My main interests in doing this year-end stocktaking are the following: the current state of our governance “stocks,” to refer to the management of our country’s natural assets, our national patrimony, and of safeguarding our foremost political right as an independent country, otherwise known as our sovereignty. Both assets are our reason for being a republic, a nation-state. I also want to examine how it has dealt with problems relating to strengthening the rule of law in this country through mechanisms that will ensure that impunity will no longer be the usual reason for justifying abuses of both military and police authority. In addition, I also want to review how both our national and the new Bangsamoro regional government are dealing with climate change-related threats and the intersections with other equally critical consequences of social exclusion and gender injustice.
Several government agencies and offices have been entrusted with the development of our natural resources, and of communities where these precious sources of our national patrimony are located. Foremost among them is the Department of Environment and Natural Resources (DENR) and related agencies like the Department of Agriculture, which hosts crucial agencies like the Bureau of Fisheries and Aquatic Resources, among others. Then we have several agencies that are supposed to take charge of one of our foremost capitals—land— and how it is being used.
These offices and agencies are our frontline guardians to ensure that our precious natural and God-given assets and resources are being used and managed to achieve the primordial reason for government, that is, to safeguard the welfare of the greater number of our people, millions of whom live in dire poverty levels.
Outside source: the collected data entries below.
DFT results

Compound	Space group	Case	Method	Remark	E$_{vac}$ − E$_{F}$ [eV]
monoclinic Ag$_{2}$BrCl$_{3}$	Pm, No. 6	atomically thin sheet, 3L	r2SCAN+D4	doubtful	7.0
IrCo3Ni2	P3m1	(11-20) surface, 7.7 Å film	r2SCAN	-	4.5
Pd3Au3Ga2	P-62m	(10-10) surface, 12.2 Å film	HSE06	-	4.7
tetragonal Ca$_{2}$MgAu(110)	P4/mmm, No. 123	10.2 Å slab	SG4	-	2.8
Pb8Te	I4/mmm	(001) surface, 7.5 Å film	r2SCAN	-	3.8
Y3NiAl3Ge2	P-62m	(10-10) surface, 17.9 Å film	GAM	-	3.1
hexagonal ZrTiAs$_{2}$(11$\bar{2}$0)	P6$_{3}$mc, No. 186	3.7 Å slab	PBEsol	-	4.5
tetragonal Hf$_{2}$In$_{5}$(100)	P4/mbm, No. 127	15.3 Å slab	PBEsol	-	3.9
monoclinic Co$_{5}$Pd$_{2}$(100)	C2/m, No. 12	8.4 Å slab	r2SCAN	-	4.6
rhombohedral Ti$_{2}$Pt$_{3}$Cu$_{3}$(10$\bar{1}$0)	R32, No. 155	8.1 Å slab	PBEsol	-	4.6
Ti2SnN	R3m	(11-20) surface, 9.2 Å film	LDA	-	3.8
tetragonal VGe$_{2}$(100)	I4/mmm, No. 139	9.7 Å slab	HSEsol	-	4.9
monoclinic CaIn$_{3}$Bi$_{2}$(110)	C2/c, No. 15	11.2 Å slab	PBEsol	-	4.1
tetragonal HfAgGe$_{2}$(101)	P4/nmm, No. 129	7.1 Å slab	r2SCAN	doubtful	4.8
W$_{2}$Mo$_{3}$Se$_{10}$	-	Ta$_{\mathrm{Mo}}$ (site 3 of 3) in a sheet, 16.7% Ta doping	PBEsol	-	5.4
tetragonal Ru$_{2}$CoNiAl$_{4}$(100)	I4/mmm, No. 139	6.2 Å slab	HSE06	-	4.7
monoclinic BaCaZn(010)	C2/m, No. 12	6.7 Å slab	LDA	-	1.3
Pt$_{4}$In	-	(100) surface slab, around 9 Å thick, {310} surface in the parent cubic setting, substitutional Pd on the outermost Pt sites	HSE06	-	4.8
tetragonal InAu$_{2}$Sb(110)	P4/mmm, No. 123	5.6 Å slab	MS-B86bl	-	4.2
hexagonal Li$_{2}$ZnSi(0001)	P6$_{3}$/mmc, No. 194	12.2 Å slab	HSE06	-	2.3
CuAl2Se4	I-42m	(101) surface, 14.3 Å film	r2SCAN	-	6.0
trigonal Y$_{3}$Sb$_{2}$Te(11$\bar{2}$0)	P$\bar{3}$m1, No. 164	8.6 Å slab	r2SCAN	-	3.5
Ba6Pd2Zn	P-31m	(11-20) surface, 11.8 Å film	PBEsol	-	2.3
rhombohedral CoCu(10$\bar{1}$1)	R$\bar{3}$m, No. 166	8.5 Å slab	PBEsol	-	4.9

[r²SCAN with HSE06's shift] amorphous Si0.81Ca0.19OxNy (N/(N+O) = 0.73) (remark: a learned potential made the glass): calculated optical band gap (Tauc) = 4.66 eV, refractive index n at λ = 633 nm = 1.932
[r²SCAN with HSE06's shift] amorphous Hf0.5La0.39Si0.11OxNy (N/(N+O) = 0.26) (remark: a learned potential made the glass): calculated optical band gap (Tauc) = 4.02 eV, refractive index n at λ = 633 nm = 2.182
[r²SCAN with HSE06's shift] amorphous Al0.59Zr0.26Hf0.1Y0.05OxNy (N/(N+O) = 0.46) (remark: a learned potential made the glass): calculated optical band gap (Tauc) = 3.64 eV, refractive index n at λ = 633 nm = 2.191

Just recently, the 27th Conference of Parties of the United Nations Framework Convention on Climate Change (COP27 of the UNFCCC) was held in Egypt. As a sovereign country and as one of the 198 countries in the world that ratified the convention, the Philippines was entitled to participate in it. The country sent a 29-member delegation, and it was no less than DENR Secretary Maria Antonia Yulo-Loyzaga who led the country’s delegation.
The UNFCCC entered into force among the 198 countries that ratified it starting on March 21, 1994. But later, Philippine participation in it has largely been marked by high political maneuvering, starting with people who were made part of the country’s official delegation. During the administration of former president Rodrigo Duterte, the leader of the Philippine delegation was former finance secretary Carlos Dominguez, who was then designated the chair of the country’s Climate Change Commission (CCC) then. Majority of the delegates came from the finance sector of government.
Yet, the Climate Change Act of 2009, the law that created the CCC, specifically provides in its Section 7 that commissioners must have at least 10 years of experience in dealing with climate change management or action, as well as having a standing record of proven honesty and integrity in public service. Dominguez must have fulfilled the latter set of qualifications, but definitely not for the first—that of being involved in climate change action for at least 10 years.